Why is truth so hard to find?

The passing of time should act as a constant reminder that lessons learned should never be forgotten. For example, one man, now relegated to the shadows of history, had many answers to the problems that plague today’s government. That man was George W. Norris. First elected in 1902 to the U.S. House of Representatives, representing Nebraska, he served five terms before being elected U.S. Senator in 1912, and served five terms there as well.

But it wasn’t his tenure in office that made him significant. It was his independent and populist vision of government. First elected as a Republican, Norris was never caged by a party and continuously voted his conscious over party. Upset Republican Party leaders actually asked him to leave the party, which he did and then ran and got elected as an Independent.

Free from the political party chains that seemed wrapped around the necks of today’s politicians, Norris governed from a perspective of right and wrong, not right or left. In 1928 he wrote, “The greatest curse of the present day is the party spirit which controls the judgment and minds of the people, contrary to their own convictions.” Norris believed “… our people, high and low, great and small, rich and poor, in every act of a governmental nature must follow their convictions.” He was referring to the political parties that, “…do not permit any of their members to think for themselves, but require absolute obedience.”

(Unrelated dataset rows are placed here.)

DFT results

two-atom system of uncharged Cu and Ag in free space, lowest electronic state found, relative to the separate atoms | scalar-relativistic r2SCAN (remark: not checked against measurements) | V(r = 0.3 Å) 8565.3 eV | V(r = 0.35 Å) 5752.0 eV | V(r = 0.4 Å) 3994.1 eV | V(r = 0.45 Å) 2877.0 eV | V(r = 0.5 Å) 2082.9 eV | V(r = 0.6 Å) 1086.3 eV
two-atom system of uncharged Na and Mg in free space, lowest electronic state found, relative to the separate atoms | scalar-relativistic MP2 (remark: not checked against measurements) | V(r = 2.4 Å) 0.808 eV | V(r = 2.6 Å) 0.437 eV | V(r = 2.8 Å) 0.219 eV | V(r = 3 Å) 0.099 eV
two-atom system of uncharged N and Sn in free space, lowest electronic state found, relative to the separate atoms | scalar-relativistic PBE0 (remark: not checked against measurements) | V(r = 1 Å) 57.61 eV | V(r = 1.1 Å) 35.36 eV | V(r = 1.2 Å) 20.62 eV | V(r = 1.3 Å) 11.01 eV | V(r = 1.4 Å) 4.902 eV | V(r = 1.5 Å) 1.177 eV
two-atom system of uncharged Ti and Cu in free space, lowest electronic state found, relative to the separate atoms | scalar-relativistic MP2 (remark: not checked against measurements) | V(r = 1.1 Å) 44.20 eV | V(r = 1.8 Å) 1.108 eV
two-atom system of uncharged Se and Hf in free space, lowest electronic state found, relative to the separate atoms | scalar-relativistic PBE0 (remark: not checked against measurements; lacks spin-orbit coupling, which matters here) | V(r = 1.6 Å) 10.43 eV | V(r = 1.8 Å) 0.348 eV | V(r = 2 Å) -3.900 eV | V(r = 2.2 Å) -5.253 eV
two-atom system of uncharged Rb and Y in free space, lowest electronic state found, relative to the separate atoms | scalar-relativistic CCSD(T) (remark: not checked against measurements) | V(r = 1 Å) 205.9 eV | V(r = 1.1 Å) 141.8 eV | V(r = 1.2 Å) 98.91 eV | V(r = 1.3 Å) 68.83 eV | V(r = 1.4 Å) 48.61 eV | V(r = 1.5 Å) 34.74 eV
an isolated pair of neutral Cr and Ge atoms, lowest electronic state found, relative to the separate atoms | scalar-relativistic MP2 (remark: not checked against measurements) | V(r = 2 Å) 0.155 eV | V(r = 2.2 Å) -0.782 eV
two-atom system of uncharged Si and Ge in free space, lowest electronic state found, relative to the separate atoms | scalar-relativistic ωB97M-V (remark: not checked against measurements) | V(r = 1.1 Å) 43.92 eV | V(r = 1.2 Å) 28.68 eV | V(r = 1.3 Å) 18.33 eV | V(r = 1.4 Å) 11.19 eV | V(r = 1.5 Å) 6.284 eV | V(r = 1.6 Å) 2.976 eV
two-atom system of uncharged Ta and Au in free space, lowest electronic state found, relative to the separate atoms | scalar-relativistic ωB97M-V (remark: not checked against measurements; lacks spin-orbit coupling, which matters here) | V(r = 1.1 Å) 188.9 eV | V(r = 1.2 Å) 118.4 eV | V(r = 1.3 Å) 74.69 eV | V(r = 1.4 Å) 47.19 eV | V(r = 1.5 Å) 29.73 eV | V(r = 1.6 Å) 18.36 eV
two-atom system of uncharged Mn and Co in free space, lowest electronic state found, relative to the separate atoms | scalar-relativistic ωB97M-V (remark: not checked against measurements) | V(r = 0.25 Å) 7364.6 eV | V(r = 0.3 Å) 4735.5 eV | V(r = 0.35 Å) 3216.2 eV | V(r = 0.4 Å) 2282.8 eV | V(r = 0.45 Å) 1599.4 eV | V(r = 0.5 Å) 1112.2 eV
an isolated pair of neutral Co and Xe atoms, lowest electronic state found, relative to the separate atoms | scalar-relativistic PBE0 (remark: not checked against measurements) | V(r = 1.3 Å) 43.19 eV | V(r = 1.4 Å) 28.21 eV | V(r = 1.5 Å) 18.49 eV | V(r = 1.6 Å) 12.14 eV | V(r = 1.8 Å) 5.350 eV | V(r = 2 Å) 2.541 eV
two-atom system of uncharged Nb and In in free space, lowest electronic state found, relative to the separate atoms | scalar-relativistic r2SCAN (remark: not checked against measurements) | V(r = 1.4 Å) 45.44 eV | V(r = 1.5 Å) 30.64 eV | V(r = 1.6 Å) 20.54 eV | V(r = 1.8 Å) 8.832 eV | V(r = 2 Å) 3.043 eV | V(r = 2.2 Å) 0.063 eV
an isolated pair of neutral Se and In atoms, lowest electronic state found, relative to the separate atoms | scalar-relativistic ωB97M-V (remark: not checked against measurements; the basis may hold a barely bound electron too tightly) | V(r = 0.4 Å) 4801.9 eV
two-atom system of uncharged Cr and Pt in free space, lowest electronic state found, relative to the separate atoms | scalar-relativistic r2SCAN (remark: not checked against measurements) | V(r = 0.7 Å) 717.1 eV | V(r = 0.8 Å) 408.2 eV | V(r = 0.9 Å) 240.1 eV
an isolated pair of neutral Co and Y atoms, lowest electronic state found, relative to the separate atoms | scalar-relativistic CCSD(T) (remark: not checked against measurements) | V(r = 2 Å) -1.671 eV
an isolated pair of neutral C and Si atoms, lowest electronic state found, relative to the separate atoms | scalar-relativistic Hartree-Fock (remark: not checked against measurements) | V(r = 0.7 Å) 88.78 eV | V(r = 0.8 Å) 57.75 eV | V(r = 0.9 Å) 37.67 eV | V(r = 1 Å) 23.70 eV | V(r = 1.1 Å) 14.03 eV | V(r = 1.2 Å) 7.413 eV
two-atom system of uncharged F and Fe in free space, lowest electronic state found, relative to the separate atoms | scalar-relativistic LDA (remark: not checked against measurements) | V(r = 0.125 Å) 11302.2 eV | V(r = 0.15 Å) 8173.2 eV | V(r = 0.2 Å) 4637.0 eV | V(r = 0.25 Å) 2874.1 eV | V(r = 0.3 Å) 1915.3 eV | V(r = 0.35 Å) 1338.8 eV
two-atom system of uncharged C and Cd in free space, lowest electronic state found, relative to the separate atoms | scalar-relativistic Hartree-Fock (remark: not checked against measurements) | V(r = 1.6 Å) 3.471 eV | V(r = 1.8 Å) 0.758 eV | V(r = 2 Å) -0.289 eV
an isolated pair of neutral Ar and Xe atoms, lowest electronic state found, relative to the separate atoms | scalar-relativistic Hartree-Fock (remark: the same calculation in r2SCAN missed its lab check on noble gases' repulsion below 80 eV) | V(r = 2 Å) 10.09 eV | V(r = 2.2 Å) 5.781 eV | V(r = 2.4 Å) 3.255 eV | V(r = 2.6 Å) 1.806 eV | V(r = 2.8 Å) 0.989 eV | V(r = 3 Å) 0.536 eV
two-atom system of uncharged Sr and Hg in free space, lowest electronic state found, relative to the separate atoms | scalar-relativistic MP2 (remark: not checked against measurements) | V(r = 1 Å) 264.9 eV | V(r = 1.1 Å) 170.5 eV | V(r = 1.2 Å) 112.3 eV | V(r = 1.3 Å) 75.44 eV | V(r = 1.4 Å) 51.55 eV | V(r = 1.5 Å) 35.84 eV
two-atom system of uncharged F and Te in free space, lowest electronic state found, relative to the separate atoms | scalar-relativistic ωB97M-V (remark: not checked against measurements) | V(r = 0.5 Å) 925.1 eV | V(r = 0.6 Å) 522.5 eV | V(r = 0.7 Å) 314.7 eV | V(r = 0.8 Å) 198.3 eV | V(r = 0.9 Å) 124.9 eV | V(r = 1 Å) 75.12 eV
two-atom system of uncharged Rh and La in free space, lowest electronic state found, relative to the separate atoms | scalar-relativistic LDA (remark: not checked against measurements) | V(r = 0.35 Å) 9226.7 eV | V(r = 0.4 Å) 6394.2 eV | V(r = 0.45 Å) 4605.8 eV | V(r = 0.5 Å) 3392.0 eV | V(r = 0.6 Å) 1889.2 eV | V(r = 0.7 Å) 1085.1 eV
an isolated pair of neutral Ag and Sn atoms, lowest electronic state found, relative to the separate atoms | scalar-relativistic r2SCAN (remark: not checked against measurements) | V(r = 0.35 Å) 8937.1 eV | V(r = 0.4 Å) 6175.1 eV | V(r = 0.45 Å) 4469.1 eV | V(r = 0.5 Å) 3330.6 eV | V(r = 0.6 Å) 1897.9 eV | V(r = 0.7 Å) 1089.8 eV
an isolated pair of neutral Tc and Sb atoms, lowest electronic state found, relative to the separate atoms | scalar-relativistic PBE0 (remark: not checked against measurements) | V(r = 2.4 Å) -2.169 eV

I also believe the single most pressing problem in our country today is the great divide and even greater power of the two main political parties. Their growing distrust of each other has built a great hurdle between themselves and the true work that the American people hired them to do. We often hear that “Washington is broken” or that we are “mired in gridlock”, both of which seem true. 

So what has happened to the lessons George Norris taught us a hundred years ago? Have all the elected independent thinkers in Washington been told to “sit down and shut up”? Have they succumbed to the party leaders demands of loyalty to party over loyalty to the people? 

Norris once said, “I would rather go down to my political grave with a clear conscious than to ride in the chariot of victory as a Congressional stool pigeon, the slave, the servant or the vessel of any man, whether he be the owner and manager of a legislative menagerie…”

Norris wasn’t the first to reference the dangers in party power. Way back in 1789 Thomas Jefferson wrote, “If I could not go to heaven but with a party, I would not go there at all.” He too realized that party over people was a danger to a well functioning republic.

But one of George Norris’s greatest legacies does live on today. He was the driving force in creating Nebraska’s one-house Unicameral Legislature. It is nonpartisan. Wishful senators run for office with no political allegiance listed by their names. It is the only Unicameral Legislature among the 50 states and has been so since 1937. A former governor of Nebraska, when asked about governing a state with only one House, nonpartisan at that, said no government is perfect but a one-house government is only half as bad as a two-house government. 

I am proud to be an Independent, so naturally I would admire a George W. Norris. His beliefs belonged to himself and were not dictated to him by party officials. His actions served the people before party and because of this he was politically pummeled by both parties as well as the press. During one of those contentious times he cautiously and with self-admitted fear, took the stage, in front of what he thought to be a hostile audience, to explain an unpopular opinion. He slowly walked to the center of the stage, as the attendees remained silent. He opened his speech with seven little words, “I’m here to tell you the truth.” The audience burst into applause for regardless of their agreement or disagreement with Norris’s position, they wanted more than anything to hear the truth.

And, isn’t that what we all want from those we elected? The truth? And, isn’t it hard to find today? 

Folks, I guess it is up to each of us to find the truth in this time of over-saturated of news and opinion. As we close in on this next election I hope we all invoke the tremendous courage of a George W. Norris, that we think for ourselves and vote our conscious, and to hell with the political party influence and more power to the people.